Mumbai: The budget proposal that restricted tax benefits to venture capital (VC) in certain businesses has predictably hit investment in sectors such as real estate, media and entertainment.
According to a study done by Grant Thornton, “the quantum of investments into sectors such as real estate, media and entertainment have declined in March-April (after the budget announcement) compared to January-February 2007.
For example, investments in real estate declined from $440 million (Rs1,798 crore) in January-February to $240 million in March-April.
Similarly, investment in media and entertainment showed a downtrend, dropping from $484 million to $156 million for the respective periods, the study said.
The government is, however, unlikely to be taken aback as this is what it had perhaps anticipated when the tax benefits to VCs were restricted.
Originally the tax benefits for the VC funds were given assuming the investment would flow to sectors like technology, Grant Thornton Partner Corporate Advisory Services C. G. Srividya told PTI.
However, subsequently these funds started investing in matured businesses and that could be the reason why the government decided to restrict tax benefits to only certain specified businesses.
According to the figures available, investment by VC funds in real estate had moved up from negligible values in 2005 to about $1.1 billion in 2006 and to $440 million in January-February 2007.

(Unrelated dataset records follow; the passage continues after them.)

Calculations on CoBr2 (Pnnm) with r²SCAN+U yield a maximal altermagnetic spin-splitting energy of 0.30 eV, an avg. altermagnetic splitting ΔE_avg of 0.052 eV and a stabilization energy of the best altermagnetic state over the best non-altermagnetic state of 11.4 meV per magnetic atom.
With r²SCAN+U, we obtain for CrF3 (P6322) a maximal altermagnetic spin-splitting energy of 0.13 eV and a stabilization energy of the best altermagnetic state over the best non-altermagnetic state of 4.3 meV per magnetic atom.
With r²SCAN+U, we obtain for AlCr3O6 (P2) a maximal altermagnetic spin-splitting energy of 0.14 eV, an avg. altermagnetic splitting ΔE_avg of 0.024 eV and a stabilization energy of the best altermagnetic state over the best non-altermagnetic state of 8.0 meV per magnetic atom.
With r²SCAN+U, we obtain for RbFe2F6 (Pnma) a maximal altermagnetic spin-splitting energy of 0.00 eV, an avg. altermagnetic splitting ΔE_avg of 0.001 eV and a stabilization energy of the best altermagnetic state over the best non-altermagnetic state of 2.6 meV per magnetic atom.
Calculations on FeCrO(PO4) (C2/c) with r²SCAN+U yield a maximal altermagnetic spin-splitting energy of 0.61 eV, an avg. altermagnetic splitting ΔE_avg of 0.088 eV and a stabilization energy of the best altermagnetic state over the best non-altermagnetic state of 15.3 meV per magnetic atom.
Calculations on Ni2(AsO4)F (I41/amd) with r²SCAN+U yield a maximal altermagnetic spin-splitting energy of 0.41 eV, an avg. altermagnetic splitting ΔE_avg of 0.080 eV and a stabilization energy of the best altermagnetic state over the best non-altermagnetic state of 0.1 meV per magnetic atom.
With r²SCAN+U, we obtain for Ni2FeOF5 (Pmn21) a maximal altermagnetic spin-splitting energy of 0.03 eV, an avg. altermagnetic splitting ΔE_avg of 0.002 eV and a stabilization energy of the best altermagnetic state over the best non-altermagnetic state of 3.0 meV per magnetic atom.
With r²SCAN+U+rVV10, we obtain for Co2O(SO4) (I41/amd) a maximal altermagnetic spin-splitting energy of 0.22 eV, an avg. altermagnetic splitting ΔE_avg of 0.048 eV and a stabilization energy of the best altermagnetic state over the best non-altermagnetic state of 0.6 meV per magnetic atom.
With r²SCAN, we obtain for FeRuO4 (I41md) a maximal altermagnetic spin-splitting energy of 0.67 eV, an avg. altermagnetic splitting ΔE_avg of 0.124 eV and a stabilization energy of the best altermagnetic state over the best non-altermagnetic state of 46.8 meV per magnetic atom.
With r²SCAN, we obtain for high-pressure cubic PdF2 a maximal altermagnetic spin-splitting energy of 0.26 eV, an avg. altermagnetic splitting ΔE_avg of 0.043 eV and a stabilization energy of the best altermagnetic state over the best non-altermagnetic state of 2.9 meV per magnetic atom.
Calculations on Li2MnO2 (I212121) with r²SCAN yield a maximal altermagnetic spin-splitting energy of 0.32 eV, an avg. altermagnetic splitting ΔE_avg of 0.089 eV and a stabilization energy of the best altermagnetic state over the best non-altermagnetic state of 23.2 meV per magnetic atom.
With r²SCAN, we obtain for BaRu2O5Cl2 (C2) a maximal altermagnetic spin-splitting energy of 0.30 eV, an avg. altermagnetic splitting ΔE_avg of 0.060 eV and a stabilization energy of the best altermagnetic state over the best non-altermagnetic state of 0.6 meV per magnetic atom.
Calculations on Fe2Br5F (C2/c) with r²SCAN+U+rVV10 yield a maximal altermagnetic spin-splitting energy of 0.19 eV, an avg. altermagnetic splitting ΔE_avg of 0.036 eV and a stabilization energy of the best altermagnetic state over the best non-altermagnetic state of 3.2 meV per magnetic atom.
Calculations on NaMnO2 (I41/a) with r²SCAN yield a maximal altermagnetic spin-splitting energy of 0.38 eV, an avg. altermagnetic splitting ΔE_avg of 0.126 eV and a stabilization energy of the best altermagnetic state over the best non-altermagnetic state of 0.0 meV per magnetic atom.
Calculations on Cu(OH)F (Pna21) with r²SCAN yield a maximal altermagnetic spin-splitting energy of 0.21 eV, an avg. altermagnetic splitting ΔE_avg of 0.032 eV and a stabilization energy of the best altermagnetic state over the best non-altermagnetic state of 1.3 meV per magnetic atom.
Calculations on NaPrMn2O6 (Imm2) with r²SCAN yield a maximal altermagnetic spin-splitting energy of 0.21 eV, an avg. altermagnetic splitting ΔE_avg of 0.030 eV and a stabilization energy of the best altermagnetic state over the best non-altermagnetic state of 5.1 meV per magnetic atom.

Similarly, investment in media and entertainment had gone up from $142 million in 2005 to $156 million in 2006 and $484 million in January-February 2007.
Investment in financial services rose from $185 million in 2005 to $657 million in 2006 to $312 million in first two months of the calender year.
Of the three segments, VC investment in financial sector has not been affected despite the withdrawal of tax benefits.
Investment in this sector for March-April stands at $460 million which was higher than the investment in the January-February period.
As per the study, the overall value of investment by VC firms has declined from $713 million in January-February 2007 to $320 million in March-April.
According to Srividya, this analysis is for a short period of two months and a better picture may evolve going forward, where there is a longer period for a trend to be seen.